Use simple tools you already have to make the most of your communications
I hope you have a good donor management system, because that’s a key investment if you want to raise money. Don’t cheap out here!
If you’re feeling pressed for time and plan to send a generic message, stop a moment. You can personalize those communications and still print them all at once.
Creating a mailing? Variable merges in Excel can do wonders. I know most of the explanations can be hard to get through – but it’s really not as hard as it looks. Write different copy for different segments of your list. Then you can use an IF-THEN statement to make sure each donor gets just the right message.
You can even use Excel to insert images! I collected board signatures and then placed them on personalized letters this way. (These instructions might not work with later versions of Word. You can try this, instead.)
Does it take a little more work? Sure. But it’s so worth the trouble.
Understand what your brand really is
Here’s a hint: it’s not about your logo, fonts or colors. It’s about how people feel about you. And how they feel about you has a lot to do with how you feel about them. Or, rather, how you show them you feel about them.

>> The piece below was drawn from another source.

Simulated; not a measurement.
{"formula": "KSb", "space_group": "P2_1/c", "property": "point defect", "of": {"defect": "Se on Sb's site", "site": ["Sb", "4e", 0.3207, 0.5995, 0.2869]}, "method": {"name": "HSE06 supercell at one k-point, with the atoms held where r²SCAN+rVV10 left them after a search in PBEsol, and corrected for its size", "program": "VASP 6.6.1, with our DFT code for the band gap and the permittivities, and pydefect 0.10.1 for the correction"}, "notes": ["Charges from +1 to −3 were calculated, in a supercell of 48 atoms whose images lie 10.0 Å apart. There, at one mean-value k-point, away from Γ, VASP relaxed 21 defect structures with PBEsol, and then, with r²SCAN+rVV10, the best at each charge that the defect held. A relaxation stops, often at its first step in the second functional, once it is predicted to gain under 4 meV more in the first or 8 meV in the second, and that gain is counted. One that runs out of steps may have up to 50 meV left. The size correction (after Kumagai and Oba) uses a static permittivity of 8.4 to 12.5 by axis. Of two sites it is on the one that is lowest at a charge of +1, by 0.12 eV in PBEsol. Its other charges were started only there, and on another site its levels may differ.", "Only the nearest neighbours are listed, so longer bonds may be left out.", "The remaining notes are on the crystal's structure and ground state.", "Without spin–orbit coupling, a narrow gap in r²SCAN+rVV10 of a compound of Sb, Te, Hg or Tl can be too wide as well as too narrow."], "caution": "Some of these results are doubtful; see the notes after them.", "structure": {"cell": {"a": 7.149, "b": 6.932, "c": 13.352, "beta": 115.02}, "sites": [["K", "4e", 0.2205, 0.0992, 0.3313], ["K", "4e", 0.2403, 0.6675, 0.5325], ["Sb", "4e", 0.3175, 0.1677, 0.6217], ["Sb", "4e", 0.3207, 0.5995, 0.2869]], "relaxed_in": "r²SCAN+rVV10", "starting_structure": "a measured one from the Crystallography Open Database"}, "values": {"host_band_gap_eV": 1.23, "stable_charges": [1, 0, -1], "transition_levels": [{"charges": "+1/0", "above_valence_band_eV": 0.69, "below_conduction_band_eV": 0.54}, {"charges": "0/-1", "above_valence_band_eV": 0.8, "below_conduction_band_eV": 0.43}]}, "ground_state": {"method": "r²SCAN+rVV10", "program": "our DFT code", "energy_above_hull_meV_per_atom": 0, "magnetic_order": "none"}, "notes_on_the_results": {"notes": ["VASP then ran HSE06 on five of the defect's structures and on the perfect cell, with the atoms held. Those are the states that were stable in r²SCAN or might become so, and the hybrid hasn't tested any other charge. The valence-band top is the perfect cell's highest level, moved by r²SCAN's step from its k-point to the true top, and the gap of 1.2 eV is HSE06's by our DFT code. These values leave out spin–orbit coupling, which narrows the ground state's gap by 0.03 eV.", "As the Fermi level rises through the gap, the defect's charge goes from +1 to 0, then −1. (+1/0) lies 0.69 eV above the valence-band top and 0.54 eV below the conduction-band bottom. (0/−1) lies 0.80 eV above the valence-band top and 0.43 eV below the conduction-band bottom.", "Counting from the valence-band top, the study from r²SCAN+rVV10's energies, in the same gap, has (+1/0) at 0.53 eV; (0/−1) at 0.79 eV.", "At a charge of +1, it has 2 Sb at 2.71 to 2.77 Å, where Sb had 2 Sb at 2.86 Å. At a charge of 0, with one unpaired electron and 60% of the atoms' spin on two Sb, it has 2 Sb at 2.83 to 2.97 Å and 2 K at 3.36 Å, where Sb had 2 Sb at 2.86 Å, and lies 0.3 Å off the site. At a charge of −1, it has 1 Sb at 2.68 Å and 1 K at 3.21 Å, where Sb had 2 Sb at 2.86 Å (of which 1 Sb is now 4.22 Å away), and lies 0.6 Å off the site, and one Sb atom has moved 0.8 Å away from the defect's site.", "The charge 0 is stable by only 0.06 eV, which is within this method's error, so it may not be stable at all.", "The remaining notes are on the crystal's structure and ground state.", "Learned potentials relaxed some other structures of this formula and put them higher, and DFT didn't calculate them, so one may still be lower."], "on_the_method": {"known_error": "Twenty donors' levels were 0.13 eV from measured ones on average, but the eight deeper than 0.1 eV were 0.3 off and the worst 1.2."}}, "run_times": {"this_property": ["Our DFT code, r²SCAN single point (16 atoms, 18 k-points): 23 s on 4 vCPUs (Intel Xeon).", "Our DFT code, r²SCAN single point (16 atoms, 72 k-points): 11 s on 16 vCPUs (AMD EPYC).", "Our DFT code, r²SCAN single point with band energies, 3 runs (16 atoms, 48 k-points): from 7 s (bands at 33 k-points) to 18 s (bands at 91 k-points) on 16 vCPUs (AMD EPYC), summing to 34 s.", "Our DFT code, HSE06 single point with band energies (16 atoms, 24 k-points, bands at 4 k-points): 3.6 min on 32 vCPUs (AMD EPYC).", "Our DFT code, r²SCAN single point with band energies (16 atoms, 36 k-points, bands at 4 k-points): 18 s on 4 vCPUs (AMD EPYC).", "Our DFT code, r²SCAN DFPT Γ-point phonons, permittivity and Born charges with their ground state (16 atoms, 48 k-points, further k-points of its own for the field's response): 3.0 min on 16 vCPUs (AMD EPYC).", "pydefect, finite-size charge corrections, 27 runs: 1 to 4 s each on 4 vCPUs (AMD EPYC), summing to 69 s.", "Its runs, timed or not, include those on the perfect crystal, and the semilocal search for the defect's structures."]}}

So build your brand around your mission and around your donors. Be known for treating people well. Raise expectations. Then meet them. Then raise them again.
People are very loyal when you show them you care. And to some extent, inertia helps, too. But first, you need to worm your way into their hearts by letting them know you think they matter.
Successful brands focus obsessively on great customer service. You should, too. One bad impression can wipe out so much good will! Don’t let it happen. And if it does, make it right.
There can be a whole lot good about small and mighty
But even if yours is not a small organization, work to let your donors feel like you are. Not in the reach of your mission or in what you accomplish. But by how personally you treat them. How you make them feel.
The first post I published here was about a large organization’s response to a memorial gift I made. I received a rote thank, including a card for me to send to the friend whose mom had died. Then… to make things worse, there was no way to even contact the development staff. Needless to say, I now deposit their appeals right in the recycling bin.
Don’t let that happen to you. Make treating donors well an organizational value. A rule, not an exception. Spend time thinking of new ways to be sure people know they matter to you.
If you stop treating a dear friend well, the friendship may not last. Treat new donors well, and reward loyal donors with warm, personal treatment.